Shout-Out To Caribbean Poetry Fans!

I just want to give a shout out to all the readers today who checked out the blog. They viewed from Jamaica, United States, Indonesia, Ireland, Mexico, Malaysia, Netherlands, Romania, and St. Vincent and the Grenadines.

Appreciate your support. Hope to have some new poets and poetry up soon.

Enjoy your week.

Poetically yours,

Yasmin

10/02/2019

Doe Songs, by Danielle Boodoo-Fortune

Hi Caribbean poetry fans!

I should have posted this a while back, but I have not been updating the blog for a while. What can I say? Life has been happening!

Anyway, I am happy to add my congratulations to Danielle Boodoo-Fortune, on the publication of her first book of poetry, Doe Songs (Peepal Tree Press). I have featured Danielle on the blog in the past, and I am excited to be sharing more about her work here.

If you haven't yet, get your copy, and give me your feedback.

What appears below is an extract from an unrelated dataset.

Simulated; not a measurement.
{"formula": "CaY3Si8", "space_group": "P-4m2", "property": "orbital make-up of the electronic states", "method": {"name": "r²SCAN, with Löwdin's projections of the states", "program": "our DFT code", "known_error": "In our tests on 61 crystals, our DFT code and VASP agreed within 0.05 eV on a centre and 1 point on a share nine times in ten, but another choice of orbitals often changes a share by 10 to 60% of itself, and typically moves a centre by 0.1 eV, or by 0.3 for an early metal's d and 0.7 for a metal's p."}, "notes": ["Our DFT code projects the states on free atoms' orbitals, made orthogonal by Löwdin's method, and our own script averages over energy, so counts and shares are approximate.", "A shell's centre is the mean energy of the middle 80% of its filled states, over all its element's atoms, and its marks are the means around their 10% and 90% points. Its count includes its share of the bonds, so a formally empty shell has one too.", "Energies are from the Fermi level, and states are counted down to −17 eV. A shell may have gaps between its marks, so its centre is a mean and needn't be a level. Weight in a distant band can pull a mark far out, and the centre too.", "Densities of states are of both spins, and are converged to about 5%, except beside narrow peaks and in dips. Those at the Fermi level are averaged over about 0.1 eV, so beside a steep edge they take in its tail.", "The rest of the states lies in shells that aren't named, such as most elements' outer s, or in no orbital, as between the atoms. Most metals' empty p shells aren't projected on, so their neighbours' counts and shares take in part of that weight.", "The empty d shell of Ca is projected on for the shares, and not for the counts.", "The d shells of Ca and Y are wide enough to take in part of the neighbours' states, so their weight in the filled states and at the Fermi level can be too high."], "values": {"filled_shells": {"Y 4d": {"electrons_per_atom": 2.2, "centre_eV": -3.02, "lower_mark_eV": -8.7, "upper_mark_eV": -0.5}, "Si 3p": {"electrons_per_atom": 3.0, "centre_eV": -4.46, "lower_mark_eV": -8.9, "upper_mark_eV": -1.5}}, "states_at_the_fermi_level_per_eV_per_atom": 0.35, "mean_states_per_eV_per_atom_in_ranges_from_the_fermi_level": {"−1.5 to 0 eV": 0.28, "−0.3 to 0 eV": 0.33, "0 to 0.3 eV": 0.37, "0 to 1.5 eV": 0.53}, "shares_at_the_fermi_level_percent": {"Si 3p": 36, "Y 4d": 34, "Ca 3d": 6, "the rest": 24}, "states_at_the_fermi_level_per_eV_per_atom_of_its_element": {"Ca 3d": 0.26, "Y 4d": 0.46, "Si 3p": 0.19}}, "structure": {"cell": {"a": 4.217, "c": 13.266}, "sites": [["Ca", "1a", 0, 0, 0], ["Y", "1c", 0.5, 0.5, 0.5], ["Y", "2g", 0, 0.5, 0.2504], ["Si", "2e", 0, 0, 0.4139], ["Si", "2f", 0.5, 0.5, 0.0874], ["Si", "2g", 0, 0.5, 0.6631], ["Si", "2g", 0, 0.5, 0.8347]], "relaxed_in": "r²SCAN", "starting_structure": "a guess, made by putting other elements into another crystal's structure, and relaxing or resizing it with learned potentials"}, "ground_state": {"method": "r²SCAN", "program": "our DFT code", "energy_above_hull_meV_per_atom": 66, "magnetic_order": "none"}, "notes_on_the_results": {"notes": ["Within 1.5 eV of the Fermi level the density of states, per eV and atom and averaged over about 0.1 eV, is highest (0.69) at +1.05 eV. Within 1.5 eV of the Fermi level it is lowest (0.22) at −0.70 eV."]}, "run_times": {"this_property": ["Our DFT code, r²SCAN single point with density of states, 2 runs (12 atoms, 243 k-points, 1,280-point k-mesh for the density of states): 13 to 24 s each on 16 vCPUs.", "Of these, the runs added for the analysis of the shells (methods run: r²SCAN) used 3.5 vCPU-minutes.", "Of these, the runs added for the analysis of the Fermi level (methods run: r²SCAN) used 6.4 vCPU-minutes.", "A calculation may also rest on runs that weren't added for it."]}}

In the meantime, enjoy a poem from Danielle, entitled, Petitioning the Patron Saint of Childbirth:

There is a place not far from here where
two rivers meet the sea, a shore dark
and pitted as a caiman's back.
My thoughts drift here when I pray to you,
to swollen water and lonely pit,
tide-risen belly of a mangrove god.

Every white room I enter is untruth.
The doctor is not my maker. He can barely keep
my bones together. He cannot sew me
into wholeness, even with your holy medallion
round my neck. Oh saint, there is so much
I cannot tell you.

Perhaps I will confide in Xochiquetzal,
goddess of childbirth, mother of ocelots and flowers.
Perhaps I will write letters
to my own mother with invisible pigment
made of colostrum and brine.

But these words are all seeds; hard-shelled
and deep-veined like nutmeg, falling to earth
in careless handfuls. I know this forest of silence
is of my own making.

Now what can you say to me
that the wild Atlantic has not?
I've already heard the one about
everything happening for a reason.

Dear saint, I know you will not
take me in your pristine arms
and make me weightless, even if I beg
Behind my eyes at night there is only water,
my unborn child inside me a turn of turtles
flailing in the deep, crossing the unknown.